Work instructions —
Give only the number of lines in the records below that contain the word "intermetallic".

BEGIN Material provided

First-principles data

Q: What does PBEsol give for intermetallic BaLaPt (space group P4/nmm) (remark: doubtful)?
A: The cell length c is 7.151 Å.

Task: estimate the r2SCAN result for NiPbF6 (nickel lead fluoride) (space group R-3) (remark: doubtful).
Answer: cell length c 14.23 Å
Experimentally, it has a = 5.21, c = 14 Å.

Q: What does PBEsol give for NpNi2Si2 (neptunium nickel silicide) (space group I4/mmm) (biaxially strained by +1.5% in the (110) plane) (remark: doubtful)?
A: The cell length c is 9.762 Å, the calculated density is 9.336 g/cm3 and the shortest bond length from Si to its first coordination sphere is 2.295 Å.
Experiment gives unstrained NpNi2Si2 (ThCr2Si2 type, I4/mmm) a = 3.935, c = 9.466 Å.

Q: What does r2SCAN give for intermetallic Lu3PdNi2 (space group P4/mmm) (biaxially strained by +1% in the (100) plane)?
A: The cell length c is 10.16 Å, the calculated density is 11.18 g/cm3, the mean NN distance is 2.870 Å, the shortest bond length from Lu to its first coordination sphere is 2.852 Å, the maximum distance from Lu to its first-shell neighbors is 3.581 Å and the ε_zz (z normal to the (100) plane) is -0.889 %.

Task: estimate the HSE06 result for HgGa4As4Se (space group R3m) (+3.6% uniaxial strain along [1-100]).
Answer: cell length c 50.22 Å, calculated density 5.833 g/cm3, mean NN distance 2.467 Å, shortest bond length from Hg to its first coordination sphere 2.555 Å, maximum distance from Hg to its first-shell neighbors 2.694 Å and ⟨ε_⊥⟩ -0.796 %

Q: What does r2SCAN+D3(BJ) give for SnSSe (space group P6_3mc) (biaxially strained by +1% in the (0001) plane) (remark: doubtful: two programs disagree under rev-vdW-DF2)?
A: The cell length c is 12.13 Å and the ε_zz (z normal to the (0001) plane) is -0.716 %.

Task: estimate the r2SCAN result for Chevrel-phase Mo3Te4 (biaxially strained by -0.8% in the (11-20) plane).
Answer: cell length c 11.80 Å, calculated density 7.221 g/cm3, mean NN distance 2.712 Å, shortest bond length from Te to its first coordination sphere 2.737 Å, maximum distance from Te to its first-shell neighbors 2.898 Å and ε_zz (z normal to the (11-20) plane) 0.775 %
Measurements on unstrained Mo3Te4 (R-3) find a = 10.179, c = 11.674 Å (293 K, diffraction).

Task: estimate the PBEsol result for intermetallic Co4NiCu3 (space group R-3m) (biaxially strained by +1% in the (10-10) plane).
Answer: cell length c 12.25 Å, calculated density 9.277 g/cm3, mean NN distance 2.466 Å, shortest bond length from Co to its first coordination sphere 2.466 Å, maximum distance from Co to its first-shell neighbors 2.500 Å and ε_zz (z normal to the (10-10) plane) -0.843 %

Q: What does r2SCAN+rVV10 give for Mo2Sn3Se10 (molybdenum tin selenide) (space group C2/m) (remark: doubtful: the cells may differ in a second way, such as a distortion that only some of them made, so their differences needn't come from the stated change)?
A: The cell length c is 6.002 Å, the calculated density is 5.980 g/cm3 and the β (conventional cell) is 91.66 deg.

Q: What does r2SCAN give for Sr3Ag2Zn2P4 (space group P-3m1) (+2.4% biaxial strain in the (10-10) plane)?
A: The cell length c is 15.76 Å, the calculated density is 4.800 g/cm3, the mean NN distance is 2.669 Å, the shortest bond length from Ag to its first coordination sphere is 2.478 Å, the maximum distance from Ag to its first-shell neighbors is 2.497 Å and the ε_zz (z normal to the (10-10) plane) is -1.338 %.

Task: estimate the PBEsol result for CdAu2SiS4 (space group I-42m) (remark: doubtful).
Answer: cell length c 10.96 Å

Q: What does r2SCAN give for NaBeAs (sodium beryllium arsenide) (space group P6_3/mmc) (biaxially strained by -2% in the (10-10) plane)?
A: The cell length c is 8.711 Å, the calculated density is 3.284 g/cm3, the mean NN distance is 2.475 Å, the shortest bond length from As to its first coordination sphere is 2.177 Å, the maximum distance from As to its first-shell neighbors is 2.203 Å and the ε_zz (z normal to the (10-10) plane) is 0.539 %.
In experiments on unstrained NaBeAs (Ni2In type, P63/mmc), the density is 3.16 g/cm³ (directly measured density). In experiments on unstrained NaBeAs (P63/mmc), a = 3.82, c = 8.948 Å (single crystal, powder and single-crystal diffraction).

Q: What does PBEsol give for intermetallic Hf2Mn3Fe (space group R-3m) (biaxially strained by +0.75% in the (10-10) plane)?
A: The cell length c is 12.22 Å, the calculated density is 11.64 g/cm3, the mean NN distance is 2.553 Å, the shortest bond length from Hf to its first coordination sphere is 2.815 Å, the maximum distance from Hf to its first-shell neighbors is 3.021 Å and the ε_zz (z normal to the (10-10) plane) is -0.797 %.

Q: What does HSE06+D3 give for In2SnI6 (indium tin iodide) (space group R3) (remark: doubtful: two programs disagree under rev-vdW-DF2)?
A: The cell length c is 24.46 Å.

Q: What does PBEsol give for AlB2-type chromium diboride (space group P6/mmm) (remark: doubtful)?
A: The cell length c is 2.918 Å.
In experiments on CrB2 (P6/mmm), a = 2.969, c = 3.066 Å (θ, AlB2 type).

Task: estimate the PBEsol result for RhCo6Pt (space group P4/mmm) (-1.5% biaxial strain in the (100) plane).
Answer: cell length c 7.076 Å, calculated density 11.76 g/cm3, mean NN distance 2.498 Å, shortest bond length from Rh to its first coordination sphere 2.489 Å, maximum distance from Rh to its first-shell neighbors 2.550 Å and ε_zz (z normal to the (100) plane) 1.815 %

END Material provided

Answer section —
4